Translation is a fascinating topic. I talked about some of my own experiences with translating dead languages in a previous column on Turning Darkness into Light and how Marie Brennan uses dead languages to great effect in that book. Today, I’m going to talk a little bit about theories of translation, then I’m going to get into the specifics of Headley’s new translation.

Translation is a surprisingly controversial field. One might think “oh, you just take these words and turn them into these other words, how’s that so hard?” But the reality of translation isn’t quite that simple or straightforward. The translator has to decide how they’re going to translate some things, such as cultural references. You’re probably familiar with the Pokémon anime series. There’s a scene where Brock is eating rice balls (onigiri), and the US dub calls them “jelly donuts.” This is widely seen as an absurd choice, because onigiri look nothing like donuts and don’t even really fill the same gustatory niche. However, the target demographic for the show is elementary school kids, regardless of what other demographics also watch it. The average (probably White) first grader isn’t going to pay that much attention, or even really care, the logic goes, so why not use something American instead? That in turn raises the question of whether this is cultural homogenization or some other type of racism, and now the whole translation question doesn’t look so simple, does it?

※ ※ ※

• Work task
List every person or fictional character mentioned by name in the passage on translation, in order of appearance.

※ ※ ※

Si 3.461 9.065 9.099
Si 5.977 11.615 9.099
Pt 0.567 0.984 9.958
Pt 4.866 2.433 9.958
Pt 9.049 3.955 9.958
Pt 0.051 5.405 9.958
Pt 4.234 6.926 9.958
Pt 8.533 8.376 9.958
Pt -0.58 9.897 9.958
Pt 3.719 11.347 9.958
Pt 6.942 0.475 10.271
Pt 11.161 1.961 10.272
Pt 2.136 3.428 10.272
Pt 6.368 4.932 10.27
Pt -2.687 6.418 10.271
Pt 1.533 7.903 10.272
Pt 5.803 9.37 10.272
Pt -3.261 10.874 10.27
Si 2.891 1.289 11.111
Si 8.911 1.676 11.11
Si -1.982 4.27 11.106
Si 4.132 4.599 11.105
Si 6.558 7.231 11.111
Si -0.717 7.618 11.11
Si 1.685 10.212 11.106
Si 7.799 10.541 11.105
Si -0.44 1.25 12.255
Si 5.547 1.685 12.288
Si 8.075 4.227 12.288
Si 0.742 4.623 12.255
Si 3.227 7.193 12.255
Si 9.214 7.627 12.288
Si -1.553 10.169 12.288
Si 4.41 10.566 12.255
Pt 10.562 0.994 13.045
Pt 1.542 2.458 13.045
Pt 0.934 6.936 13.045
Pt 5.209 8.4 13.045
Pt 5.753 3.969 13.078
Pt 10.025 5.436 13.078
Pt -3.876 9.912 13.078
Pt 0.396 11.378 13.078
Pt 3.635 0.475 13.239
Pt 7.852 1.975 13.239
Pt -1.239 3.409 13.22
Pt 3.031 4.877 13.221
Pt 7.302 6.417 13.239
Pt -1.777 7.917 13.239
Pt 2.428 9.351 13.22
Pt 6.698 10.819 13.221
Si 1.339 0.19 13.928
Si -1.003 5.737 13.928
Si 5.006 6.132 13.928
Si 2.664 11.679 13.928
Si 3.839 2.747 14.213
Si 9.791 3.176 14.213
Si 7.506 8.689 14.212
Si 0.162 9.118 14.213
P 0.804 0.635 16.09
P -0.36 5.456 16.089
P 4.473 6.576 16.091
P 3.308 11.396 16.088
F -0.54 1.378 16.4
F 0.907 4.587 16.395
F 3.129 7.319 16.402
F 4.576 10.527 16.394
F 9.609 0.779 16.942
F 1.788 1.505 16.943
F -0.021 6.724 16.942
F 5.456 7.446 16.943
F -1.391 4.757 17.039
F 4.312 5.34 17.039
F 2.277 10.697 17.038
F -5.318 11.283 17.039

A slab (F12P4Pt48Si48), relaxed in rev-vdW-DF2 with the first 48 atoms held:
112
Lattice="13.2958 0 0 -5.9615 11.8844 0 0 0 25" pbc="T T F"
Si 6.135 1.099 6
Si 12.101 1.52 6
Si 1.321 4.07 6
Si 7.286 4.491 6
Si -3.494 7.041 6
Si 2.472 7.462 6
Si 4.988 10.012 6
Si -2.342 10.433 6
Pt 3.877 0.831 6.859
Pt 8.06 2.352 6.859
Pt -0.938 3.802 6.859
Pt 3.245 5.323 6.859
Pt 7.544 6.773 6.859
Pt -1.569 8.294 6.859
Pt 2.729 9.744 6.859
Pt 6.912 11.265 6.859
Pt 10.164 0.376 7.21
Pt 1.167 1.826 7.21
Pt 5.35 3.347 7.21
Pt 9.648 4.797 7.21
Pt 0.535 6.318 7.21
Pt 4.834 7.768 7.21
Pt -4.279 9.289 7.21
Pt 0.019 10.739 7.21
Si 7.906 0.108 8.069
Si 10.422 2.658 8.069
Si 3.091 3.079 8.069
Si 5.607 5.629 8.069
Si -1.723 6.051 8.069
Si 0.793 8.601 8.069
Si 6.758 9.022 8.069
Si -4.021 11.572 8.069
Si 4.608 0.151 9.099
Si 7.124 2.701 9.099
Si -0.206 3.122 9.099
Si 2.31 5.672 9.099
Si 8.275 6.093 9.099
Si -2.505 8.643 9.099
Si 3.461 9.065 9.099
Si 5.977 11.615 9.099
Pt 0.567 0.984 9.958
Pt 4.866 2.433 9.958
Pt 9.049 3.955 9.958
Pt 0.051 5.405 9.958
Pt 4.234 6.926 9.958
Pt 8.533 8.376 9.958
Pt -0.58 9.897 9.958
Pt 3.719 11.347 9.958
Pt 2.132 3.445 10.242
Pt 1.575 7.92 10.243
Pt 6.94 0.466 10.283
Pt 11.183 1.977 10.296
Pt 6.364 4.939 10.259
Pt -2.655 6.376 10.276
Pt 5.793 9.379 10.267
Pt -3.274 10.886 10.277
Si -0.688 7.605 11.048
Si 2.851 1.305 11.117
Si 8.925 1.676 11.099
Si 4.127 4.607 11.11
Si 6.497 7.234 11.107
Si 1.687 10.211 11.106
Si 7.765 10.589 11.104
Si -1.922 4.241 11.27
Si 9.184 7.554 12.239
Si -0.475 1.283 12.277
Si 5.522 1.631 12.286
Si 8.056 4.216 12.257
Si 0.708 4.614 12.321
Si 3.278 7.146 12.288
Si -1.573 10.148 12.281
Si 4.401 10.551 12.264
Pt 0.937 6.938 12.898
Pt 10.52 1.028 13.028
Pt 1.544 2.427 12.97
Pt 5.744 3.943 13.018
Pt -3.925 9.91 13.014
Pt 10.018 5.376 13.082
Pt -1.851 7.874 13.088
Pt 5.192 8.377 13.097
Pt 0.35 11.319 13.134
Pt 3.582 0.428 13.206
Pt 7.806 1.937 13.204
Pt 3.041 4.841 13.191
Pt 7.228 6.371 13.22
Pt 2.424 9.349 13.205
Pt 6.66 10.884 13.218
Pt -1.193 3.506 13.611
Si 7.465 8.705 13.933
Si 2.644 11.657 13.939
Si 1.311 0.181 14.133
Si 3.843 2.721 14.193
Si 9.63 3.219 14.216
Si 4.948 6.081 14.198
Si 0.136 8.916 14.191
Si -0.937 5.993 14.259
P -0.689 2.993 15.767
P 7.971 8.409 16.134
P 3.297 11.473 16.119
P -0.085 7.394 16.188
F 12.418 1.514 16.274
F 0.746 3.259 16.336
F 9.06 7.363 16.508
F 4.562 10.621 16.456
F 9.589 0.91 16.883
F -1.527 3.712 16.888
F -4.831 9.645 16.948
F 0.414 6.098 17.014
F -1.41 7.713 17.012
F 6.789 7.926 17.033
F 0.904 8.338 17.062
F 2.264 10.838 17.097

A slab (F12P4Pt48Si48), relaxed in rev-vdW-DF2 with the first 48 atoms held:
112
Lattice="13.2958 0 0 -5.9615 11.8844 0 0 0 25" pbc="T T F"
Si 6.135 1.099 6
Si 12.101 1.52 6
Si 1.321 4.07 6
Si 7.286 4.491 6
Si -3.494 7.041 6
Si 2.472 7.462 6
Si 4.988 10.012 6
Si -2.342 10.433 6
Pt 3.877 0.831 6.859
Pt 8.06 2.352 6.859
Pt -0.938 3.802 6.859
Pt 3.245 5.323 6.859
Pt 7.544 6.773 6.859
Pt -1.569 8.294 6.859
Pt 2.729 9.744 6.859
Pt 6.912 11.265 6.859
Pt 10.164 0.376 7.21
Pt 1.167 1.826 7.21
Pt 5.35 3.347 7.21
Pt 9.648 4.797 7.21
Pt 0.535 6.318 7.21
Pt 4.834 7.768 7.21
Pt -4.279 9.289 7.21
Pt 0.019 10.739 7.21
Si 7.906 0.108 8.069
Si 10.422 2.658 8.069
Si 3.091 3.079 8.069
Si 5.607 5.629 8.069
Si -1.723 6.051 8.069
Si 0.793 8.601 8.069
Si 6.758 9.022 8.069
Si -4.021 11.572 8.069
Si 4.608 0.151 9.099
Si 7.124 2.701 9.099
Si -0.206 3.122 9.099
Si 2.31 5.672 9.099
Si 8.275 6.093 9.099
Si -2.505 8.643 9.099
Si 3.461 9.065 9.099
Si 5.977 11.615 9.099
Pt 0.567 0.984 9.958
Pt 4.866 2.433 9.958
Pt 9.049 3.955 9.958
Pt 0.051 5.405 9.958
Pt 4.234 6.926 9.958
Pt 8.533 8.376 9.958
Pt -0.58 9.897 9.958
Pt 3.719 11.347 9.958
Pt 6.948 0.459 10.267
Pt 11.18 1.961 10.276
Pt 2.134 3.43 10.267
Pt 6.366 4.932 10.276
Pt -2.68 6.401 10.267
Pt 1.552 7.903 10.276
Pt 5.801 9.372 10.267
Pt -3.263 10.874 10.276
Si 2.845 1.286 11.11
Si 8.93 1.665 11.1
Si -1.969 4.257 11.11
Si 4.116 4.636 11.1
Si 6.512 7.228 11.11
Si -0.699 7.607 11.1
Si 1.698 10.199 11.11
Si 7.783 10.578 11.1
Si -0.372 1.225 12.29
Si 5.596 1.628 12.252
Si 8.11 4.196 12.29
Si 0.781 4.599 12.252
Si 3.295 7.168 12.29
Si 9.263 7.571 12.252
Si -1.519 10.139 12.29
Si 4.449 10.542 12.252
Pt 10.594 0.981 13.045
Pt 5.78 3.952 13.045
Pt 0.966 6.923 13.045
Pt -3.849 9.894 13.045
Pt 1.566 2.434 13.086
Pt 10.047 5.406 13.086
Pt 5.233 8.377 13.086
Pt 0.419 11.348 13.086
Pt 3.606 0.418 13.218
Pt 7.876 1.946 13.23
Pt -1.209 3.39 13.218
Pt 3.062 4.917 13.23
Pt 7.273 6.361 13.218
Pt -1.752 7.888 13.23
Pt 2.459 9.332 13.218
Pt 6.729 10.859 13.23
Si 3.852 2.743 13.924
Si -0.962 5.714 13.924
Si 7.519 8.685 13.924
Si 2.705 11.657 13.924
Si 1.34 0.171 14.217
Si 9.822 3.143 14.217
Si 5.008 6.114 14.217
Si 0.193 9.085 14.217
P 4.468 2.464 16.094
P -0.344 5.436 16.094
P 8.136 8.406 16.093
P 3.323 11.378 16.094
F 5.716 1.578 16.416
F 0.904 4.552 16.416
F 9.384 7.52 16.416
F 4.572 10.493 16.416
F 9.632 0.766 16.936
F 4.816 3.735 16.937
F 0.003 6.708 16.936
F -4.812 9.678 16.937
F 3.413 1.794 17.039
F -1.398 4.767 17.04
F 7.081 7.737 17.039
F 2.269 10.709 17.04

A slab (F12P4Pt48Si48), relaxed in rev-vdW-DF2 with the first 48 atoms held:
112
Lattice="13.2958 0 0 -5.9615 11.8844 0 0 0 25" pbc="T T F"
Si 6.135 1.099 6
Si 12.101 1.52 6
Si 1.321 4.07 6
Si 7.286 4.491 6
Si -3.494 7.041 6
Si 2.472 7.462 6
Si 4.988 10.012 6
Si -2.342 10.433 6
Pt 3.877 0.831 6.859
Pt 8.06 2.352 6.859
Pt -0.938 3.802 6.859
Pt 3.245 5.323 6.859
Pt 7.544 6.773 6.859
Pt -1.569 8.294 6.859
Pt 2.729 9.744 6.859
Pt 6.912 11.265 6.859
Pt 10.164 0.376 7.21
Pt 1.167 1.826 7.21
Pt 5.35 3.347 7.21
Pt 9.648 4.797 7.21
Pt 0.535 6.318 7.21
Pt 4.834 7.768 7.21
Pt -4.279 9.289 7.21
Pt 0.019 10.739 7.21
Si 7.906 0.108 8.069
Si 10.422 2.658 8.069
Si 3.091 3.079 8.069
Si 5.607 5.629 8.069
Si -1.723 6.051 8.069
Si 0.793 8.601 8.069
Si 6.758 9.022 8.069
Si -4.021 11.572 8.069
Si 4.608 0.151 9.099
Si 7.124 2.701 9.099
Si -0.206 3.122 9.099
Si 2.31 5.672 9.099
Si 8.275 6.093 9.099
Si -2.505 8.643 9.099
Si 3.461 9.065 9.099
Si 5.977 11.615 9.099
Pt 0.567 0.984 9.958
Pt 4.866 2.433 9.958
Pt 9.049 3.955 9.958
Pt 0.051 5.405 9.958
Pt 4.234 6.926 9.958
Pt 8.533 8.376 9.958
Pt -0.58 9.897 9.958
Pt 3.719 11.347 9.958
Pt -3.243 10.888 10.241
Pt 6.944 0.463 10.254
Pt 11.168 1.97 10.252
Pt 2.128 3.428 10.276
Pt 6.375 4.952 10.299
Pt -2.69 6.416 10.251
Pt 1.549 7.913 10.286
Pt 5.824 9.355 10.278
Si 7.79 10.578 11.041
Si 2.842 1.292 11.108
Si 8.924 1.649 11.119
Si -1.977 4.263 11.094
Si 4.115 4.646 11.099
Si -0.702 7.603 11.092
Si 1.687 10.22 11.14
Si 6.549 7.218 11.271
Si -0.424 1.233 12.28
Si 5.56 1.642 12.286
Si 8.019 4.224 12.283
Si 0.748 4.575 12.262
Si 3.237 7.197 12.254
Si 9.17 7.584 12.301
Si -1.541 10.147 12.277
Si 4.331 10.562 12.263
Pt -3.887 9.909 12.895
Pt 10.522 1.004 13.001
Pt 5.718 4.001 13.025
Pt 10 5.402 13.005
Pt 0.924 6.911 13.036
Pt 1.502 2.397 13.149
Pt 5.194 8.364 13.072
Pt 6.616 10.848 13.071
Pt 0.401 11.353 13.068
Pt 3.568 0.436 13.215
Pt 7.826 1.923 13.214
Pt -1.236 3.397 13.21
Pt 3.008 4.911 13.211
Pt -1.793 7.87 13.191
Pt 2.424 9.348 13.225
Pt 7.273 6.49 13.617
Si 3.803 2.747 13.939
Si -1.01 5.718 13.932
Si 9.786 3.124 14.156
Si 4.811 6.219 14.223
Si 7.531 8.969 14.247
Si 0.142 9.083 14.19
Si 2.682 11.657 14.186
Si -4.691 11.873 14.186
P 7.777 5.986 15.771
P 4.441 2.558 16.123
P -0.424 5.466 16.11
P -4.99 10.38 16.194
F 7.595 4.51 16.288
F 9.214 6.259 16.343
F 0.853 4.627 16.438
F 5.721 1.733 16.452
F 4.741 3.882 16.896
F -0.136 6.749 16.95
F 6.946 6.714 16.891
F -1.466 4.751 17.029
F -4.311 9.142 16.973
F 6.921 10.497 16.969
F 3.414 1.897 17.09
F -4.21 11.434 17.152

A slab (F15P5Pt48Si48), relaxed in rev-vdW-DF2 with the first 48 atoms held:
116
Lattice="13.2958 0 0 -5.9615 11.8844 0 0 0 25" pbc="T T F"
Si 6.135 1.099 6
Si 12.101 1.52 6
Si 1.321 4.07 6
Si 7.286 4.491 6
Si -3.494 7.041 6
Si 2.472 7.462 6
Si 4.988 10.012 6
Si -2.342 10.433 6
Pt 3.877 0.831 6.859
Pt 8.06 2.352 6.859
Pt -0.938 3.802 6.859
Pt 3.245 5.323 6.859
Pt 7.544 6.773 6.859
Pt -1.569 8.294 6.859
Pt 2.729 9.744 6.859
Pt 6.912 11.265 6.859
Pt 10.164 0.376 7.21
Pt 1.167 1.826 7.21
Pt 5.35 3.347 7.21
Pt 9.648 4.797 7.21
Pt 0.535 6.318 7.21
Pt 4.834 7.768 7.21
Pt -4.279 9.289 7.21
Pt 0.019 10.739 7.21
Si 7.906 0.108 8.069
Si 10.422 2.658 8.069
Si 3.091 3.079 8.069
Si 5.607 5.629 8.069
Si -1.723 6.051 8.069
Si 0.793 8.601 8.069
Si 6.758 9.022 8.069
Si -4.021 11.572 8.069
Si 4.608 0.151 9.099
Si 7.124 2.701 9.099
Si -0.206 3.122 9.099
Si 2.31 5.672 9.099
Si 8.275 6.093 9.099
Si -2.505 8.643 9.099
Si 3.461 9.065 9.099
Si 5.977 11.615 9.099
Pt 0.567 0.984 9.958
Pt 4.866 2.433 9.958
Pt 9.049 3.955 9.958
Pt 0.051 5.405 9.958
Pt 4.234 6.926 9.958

※ ※ ※

• Result of this exercise
Marie Brennan, Headley, Brock